A neighbor of mine had the Atari 800XL computer and a wonderful Atari BASIC book. He had a subset of the games that I had, so it was very easy to negotiate him lending me the book in exchange of River Raid cartridge. I learned a lot of things from that book including the GTIA chip which was in my 65XE.
Alas, good does not last forever, my Atari Najm 65XE one day decided to remain silent forever. Sometime in 1997, I woke up and tried to power up my Atari when the screen was noisy black with a fading sound of the keystrokes. Seems something wrong with the video. It never worked after that, and I moved to the realm of Intel 80286 then. A lot of unanswered questions were hovering in my head: how to write a self loading BASIC program, how to operate the Atari Assembler, what is the USR() function used for, how to use XIO, how to create complex graphics modes where both text and graphics modes can be shown together. I wanted so badly to see the AUTO screen in PILOT as well! These unanswered questions came back to me sooner than I expected!

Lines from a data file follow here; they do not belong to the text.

Within GGA-PBEsol, CuInZrSe3 [P21/m] (remark: without LO-TO splitting) is found to have a highest-frequency Γ mode without LO–TO splitting of 241 cm-1. Within PET-OMat-S (machine-learned potential), PbCd4S3Se2 [C2/m] (remark: without LO-TO splitting) is found to have a highest-frequency Γ mode without LO–TO splitting of 219 cm-1. Within EAM (force field), Au3Ag2 [C2/m] (at 4 GPa) (remark: without LO-TO splitting) is found to have a highest-frequency Γ mode without LO–TO splitting of 164 cm-1. Within GGA-PBEsol, KAu2PSe4 [I222] (P = 3 GPa) (remark: without LO-TO splitting) is found to have a highest-frequency Γ mode without LO–TO splitting of 415 cm-1. Within SevenNet-0 (machine-learned potential), Zr2NiGe [P21/m] (remark: doubtful: it relaxed to a cell whose proportions differ from the given one's by over 8%; without LO-TO splitting) is found to have a highest-frequency Γ mode without LO–TO splitting of 208 cm-1. Within GGA-PBEsol, TaMoSi [P-62m] (remark: without LO-TO splitting) is found to have a highest-frequency Γ mode without LO–TO splitting of 468 cm-1. Within PET-MAD-S 1.6 (machine-learned potential), SiSnGe2O8 [Imm2] (remark: without LO-TO splitting) is found to have a highest-frequency Γ mode without LO–TO splitting of 880 cm-1. NbRh3 [Pm-3m] (-1.5% (110) biaxial strain) was studied in HSE06 (remark: without LO-TO splitting), where its highest-frequency Γ mode without LO–TO splitting equals 257 cm-1.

First-principles data

We ran r2SCAN on Pd1 Rh2 Y3 (P4/mmm) and found that its ε′(633 nm) is -5.4 and its Im(ε) at 633 nm is 9.5.
We ran r2SCAN on LaCo2Sb2 (P4/nmm) and found that its ε′(633 nm) is 4.2 and its Im(ε) at 633 nm is 13.
When Ca6 Pd1 Zn5 (Cmmm) is calculated with r2SCAN, the ε′(633 nm) is -5.0 and the Im(ε) at 633 nm is 4.8.
We ran r2SCAN on Al2 Au5 Ca1 (Immm) and found that its ε′(633 nm) is -16 and its Im(ε) at 633 nm is 16.
When Pd1 Pt1 Sb1 (P4/nmm) is calculated with r2SCAN, the ε′(633 nm) is -4.1 and the Im(ε) at 633 nm is 18.
We ran r2SCAN on Ag1 Au5 Mg4 (P4/mmm) and found that its ε′(633 nm) is -25 and its Im(ε) at 633 nm is 11.
When BaCeCuS4 (P21/m) is calculated with r2SCAN, the ε′(633 nm) is 1.7 and the Im(ε) at 633 nm is 4.9.
When Hf3 Pt2 Si3 (Cmcm) is calculated with r2SCAN, the ε′(633 nm) is 6.6 and the Im(ε) at 633 nm is 19.
We ran r2SCAN on Ge1 Ru2 Ti1 (P4/mmm) and found that its ε′(633 nm) is 22 and its Im(ε) at 633 nm is 23.
When Nb3CrGa2C2 (P3m1) is calculated with r2SCAN, the ε′(633 nm) is 5.5 and the Im(ε) at 633 nm is 21.
We ran r2SCAN on Ga1 Pd9 Sb2 (P4/mmm) and found that its ε′(633 nm) is -4.6 and its Im(ε) at 633 nm is 35.
When Au2 Ba3 Sb4 Zn2 (P-3m1) is calculated with r²SCAN+rVV10, the ε′(633 nm) is 14 and the Im(ε) at 633 nm is 22.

Just last week, I decided to put sincere effort into finding all the software and emulators that would mimic Atari. I found an Atari 130XE emulator, which is not the Atari 65 XE Najm by any means. There is no Arabic for sure. I came across all the software and manuals I need. I have more than 300 MB worth of info and applications for the Atari 130XE. In these manuals, answers to all my questions lie. The only problem is that my other manuals from the 1990s are in Jordan, but that should not be a problem I hope.